The NSA
claims it 'touches' only 1.6% of internet traffic – doesn't sound a lot. In
fact, that's practically everything that matters
Jeff Jarvis
theguardian.com, Tuesday 13 August 2013 07.45 EDT
Fear not, says
the NSA, we "touch" only 1.6% of daily internet traffic. If, as
they say, the net carries 1,826 petabytes of information per day, then the NSA "touches" about
29 petabytes a day. They don't say what "touch" means.
Ingest?
Store? Analyze?
For context,
Google in 2010 said it had indexed only
0.004% of the data on the net. So, by inference from the percentages, does that
mean that the NSA is equal to 400 Googles?
Seven
petabytes of photos are added to
Facebook each month. That's .23 petabytes per day. So that means the NSA is 126
Facebooks.
Keep in mind
that most of the data passing on the net is not email or web pages. It's
media. According to Sandvine
data (pdf) for the US fixed net from 2013, real-time entertainment
accounted for 62% of net traffic, P2P file-sharing for 10.5%.
The NSA
needn't watch all those episodes of Homeland (or maybe they should) or listen
to all that Coldplay – though, I'm sure the RIAA and MPAA are dying to know
what the NSA knows about who's "stealing" what, since that
"stealing" allegedly accounts for
23.8% of net traffic.
HTTP – the
web – accounts for only 11.8% of aggregated and download traffic in the US,
Sandvine says.

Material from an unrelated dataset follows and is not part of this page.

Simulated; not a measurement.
{"formula": "Tm4O4(BO3)Cl", "space_group": "P2_1/c", "property": "point defect", "of": {"defect": "O vacancy", "site": ["O", "4e", 0.0765, 0.6205, 0.5928]}, "method": {"name": "r²SCAN supercell at one k-point, searched from several starting structures in PBEsol, corrected for its size, and set against HSE06's band edges", "program": "VASP 6.6.1, with our DFT code for the band edges and the permittivity, and pydefect 0.10.1 for the correction", "known_error": "Seven anion vacancies' levels were 0.6 eV from measured ones on average; formation energies were 0.5 eV off for Schottky and Frenkel pairs, nearly all in halides, and a like calculation of neutral oxygen vacancies was 0.8 eV off."}, "notes": ["Aligned by the mean electrostatic potential, HSE06's valence-band top lies 0.73 eV below r²SCAN's, and its conduction-band bottom 0.27 eV above r²SCAN's, whose gap is 5.53 eV with the supercell's settings. The 4f electrons of Tm are held in the core, so any band edge, level or trapping that they would bring is left out. Unless it is said below, a deep level stays put while those edges move, so its depth changes by that edge's shift.", "The remaining notes are on the crystal's structure and ground state.", "Tm is calculated as trivalent, with its 4f electrons held in the core, so their moment and levels are left out. Its PAW file is pslibrary's, regenerated with an added f projector that was set by agreement with VASP.", "Tm's empty 4f level may really lie below the conduction band, and narrow the gap.", "The gap in r²SCAN is usually too narrow, unless a real 4f level lies inside it."], "caution": "Some of these results are doubtful; see the notes after them.", "structure": {"cell": {"a": 8.403, "b": 7.875, "c": 11.953, "beta": 118.92}, "sites": [["Tm", "4e", 0.0677, 0.1403, 0.4184], ["Tm", "4e", 0.0722, 0.6169, 0.4067], ["Tm", "4e", 0.295, 0.1239, 0.7768], ["Tm", "4e", 0.3178, 0.6147, 0.7778], ["B", "4e", 0.3701, 0.1317, 0.0859], ["O", "4e", 0.04, 0.1226, 0.5971], ["O", "4e", 0.0765, 0.6205, 0.5928], ["O", "4e", 0.1809, 0.1176, 0.2825], ["O", "4e", 0.1874, 0.6374, 0.2716], ["O", "4e", 0.2705, 0.1091, 0.9559], ["O", "4e", 0.3869, 0.2072, 0.6334], ["O", "4e", 0.4415, 0.5022, 0.6674], ["Cl", "4e", 0.3802, 0.6552, 0.0293]], "relaxed_in": "r²SCAN", "starting_structure": "a calculated one from the Materials Project"}, "values": {"host_band_gap_eV": 6.53, "stable_charges": [2, 1, 0, -1], "further_charges_may_be_stable": true, "transition_levels": [{"charges": "+2/+1", "above_valence_band_eV": 3.99, "below_conduction_band_eV": 2.55}, {"charges": "+1/0", "above_valence_band_eV": 4.54, "below_conduction_band_eV": 1.99}, {"charges": "0/-1", "above_valence_band_eV": 5.77, "below_conduction_band_eV": 0.76}], "formation_energy_with_fermi_level_at_valence_band_top_eV": {"+2": -5.94, "+1": -1.96, "0": 2.59, "-1": 8.35}, "formation_energy_with_fermi_level_in_mid_gap_eV": 0.59, "growth_for_these_energies": {"favours_the_defect": "most", "chemical_potentials_from_elements_at_0_K_eV": {"O": -4.69}, "in_equilibrium_with": ["solid Tm₂O₃ from the Materials Project", "solid TmBO₃ (structure by analogy)", "solid B₆O from the Materials Project"]}, "opposite_growth": {"chemical_potentials_from_elements_at_0_K_eV": {"O": -1.36}, "in_equilibrium_with": ["Cl₂ gas at 1000 K and 1 bar", "solid Tm₂O₃ from the Materials Project", "solid TmOCl from the Materials Project"], "adds_to_formation_energy_eV": 3.33}, "unpaired_electrons": {"+2": 0, "+1": 1, "0": 0, "-1": 1}, "capture_of_a_carrier": {"charge_before": 1, "captures": "hole", "zero_phonon_line_eV": 3.99, "relaxation_energy_eV": 1.41, "mean_phonon_energy_meV": 45, "huang_rhys_factor": 31.7, "classical_barrier_to_nonradiative_capture_eV": 1.17, "emission_peak_if_radiative_eV": 2.57, "emission_width_at_300_K_eV": 0.71}}, "ground_state": {"method": "r²SCAN", "program": "our DFT code", "energy_above_hull_meV_per_atom": 2, "magnetic_order_without_4f_moments": "none"}, "notes_on_the_results": {"notes": ["Charges from +2 to −4 were calculated, in a supercell of 104 atoms whose images lie 11.5 Å apart. There, at one mean-value k-point, away from Γ, VASP relaxed 18 defect structures with PBEsol, and then, with r²SCAN, the best at each charge that the defect held. A relaxation stops, often at its first step in the second functional, once it is predicted to gain under 4 meV more in the first or 8 meV in the second, and that gain is counted. One that runs out of steps may have up to 50 meV left. The size correction (after Kumagai and Oba) uses a static permittivity of 9.2 to 12.7 by axis. Of three sites it is on the one that is lowest at a charge of +2, by 1.00 and 1.75 eV in PBEsol. Its other charges were started only there, and on another site its levels may differ. Of the seven sites that O has, only three were calculated.", "At a charge of +2, its 4 nearest Tm (at first 2.16 to 2.25 Å away) move by 0.1 to 0.3 Å outwards. At a charge of +1, with one unpaired electron and 75% of the atoms' spin on four Tm, its 4 nearest Tm (at first 2.16 to 2.25 Å away) move about 0.1 Å outwards. At a charge of 0, its 4 nearest Tm (at first 2.16 to 2.25 Å away) move by under 0.05 Å on average. At a charge of −1, with one unpaired electron and 57% of the atoms' spin on four Tm, its 4 nearest Tm (at first 2.16 to 2.25 Å away) move about 0.05 Å inwards. At a charge of −3, with one unpaired electron and 64% of the atoms' spin on three Tm and two B, its 4 nearest Tm (at first 2.16 to 2.25 Å away) move about 0.05 Å inwards.", "The competing phases have Tm only as trivalent, so a real phase with another valence could raise the defect's least cost. These energies put the crystal 2 meV per atom above its competing phases of other formulas, which is within the functional's error, so it is taken as level with them, which narrows the chemical potentials' range or fixes them.", "At a charge of +1 the defect can capture a hole from the valence-band top, which frees 3.99 eV. The atoms then move, by 5.2 amu^½ Å in mass-weighted distance, and give 1.41 eV to phonons, so the emission peaks at 2.57 eV. Of that relaxation, 0.33 eV is the correction for the cell's size, mostly for the ions' polarisation beyond it. The motion and its forces are only those within the cell. By the forces that set off that motion, the phonons' mean energy is 45 meV, and so the Huang–Rhys factor is 32. That makes the band 0.59 eV wide at half its height in the cold, and 0.71 eV at 300 K. The two states' parabolas cross 1.2 eV up, which is the classical barrier to capture without light. Any error in HSE06's gap passes into these energies. Stiff modes rule the phonons' mean energy, so the Huang–Rhys factor is a lower bound. The hole is taken from its band's edge, though by this method it first traps itself in this crystal, by 0.88 eV, which would lower the zero-phonon line by as much. In our tests in GaN, this method's emission peaks were 0.15 to 0.9 eV too low.", "At a charge of −3 or −4 the defect has more electrons than its kind usually holds. The extra electrons may be trapped on the host's atoms beside it, and no run shows whether they would be lower if trapped far away.", "At a charge of −3, but for the move of the conduction-band bottom to HSE06's, electrons are bound hardly more deeply than in the perfect crystal, if at all, and may lie on the host. So that charge isn't counted. Whether a charge more negative than −1 is stable isn't known, since that turns on an energy that this method can't give.", "These numbers aren't settled, and are only for information. With the Fermi level at the valence-band top, the formation energy came out at 14.43 eV at a charge of −2, 20.48 eV at −3 and 26.74 eV at −4. Counted from the valence-band top, the runs put the level (−1/−3) at 6.06 eV and the level (−3/−4) at 6.26 eV.", "Cl₂ and O₂ are taken as no richer than at 1000 K and 1 bar, and all else is at 0 K. With the Fermi level less than 2.97 eV above the valence-band top its energy is below zero, so it would form until it had pushed the Fermi level back.", "By this method, the last electron at a charge of −1 is bound hardly more deeply, if at all, than one that traps itself in the perfect crystal, which gains perhaps 0.82 eV with its self-interaction avoided. So it may belong or pass to the host, and that charge may not be stable. HSE06 often makes so wide a gap too narrow, by a few tenths of an eV or, in the widest, by over 2 eV, so levels may lie further from one edge or both than is given, and one just inside the true gap may be missed. The edges' error also passes into the formation energies of charged states, and of those with a shallow or localised carrier."]}, "run_times": {"this_property": ["Our DFT code, r²SCAN single point (52 atoms, 18 k-points): 16 s on 16 vCPUs (AMD EPYC).", "Our DFT code, HSE06 single point with band energies (52 atoms, 12 k-points, bands at 1 k-point): 3.5 min on 32 vCPUs (AMD EPYC).", "Our DFT code, r²SCAN single point with band energies (52 atoms, 30 k-points, bands at 4 k-points): 17 s on 16 vCPUs (AMD EPYC).", "Our DFT code, r²SCAN DFPT Γ-point phonons, permittivity and Born charges with their ground state (52 atoms, 18 k-points, 32-point k-mesh for the field's response in a reduced basis): 62 min on 16 vCPUs (AMD EPYC).", "pydefect, finite-size charge corrections, 24 runs: 2 to 4 s each on 4 vCPUs, summing to 60 s.", "Its runs, timed or not, include those on the perfect crystal, and any on an element, but not those behind its hull of competing phases."]}}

Communications – the part of the net the NSA really cares about
– accounts for 2.9% in the US.
So, by very
rough, beer-soaked-napkin numbers, the NSA's 1.6% of net traffic would be half
of the communication on the net. That's one helluva lot of "touching".
Keep in mind
that, by one estimate, 68.8% of email is spam.
And, of
course, metadata doesn't add up to much data at all; it's just a few bits per
file – who sent what to whom – and that's where the NSA finds much of its
supposedly incriminating information. So, these numbers are meaningless when it
comes to looking at how much the NSA knows about who's talking to whom. With
the NSA's clearance to go three hops out from a suspect, it doesn't take very
long at all before this law of large numbers encompasses practically
everyone.
If you have
better data (and better math) than I have, please do share it.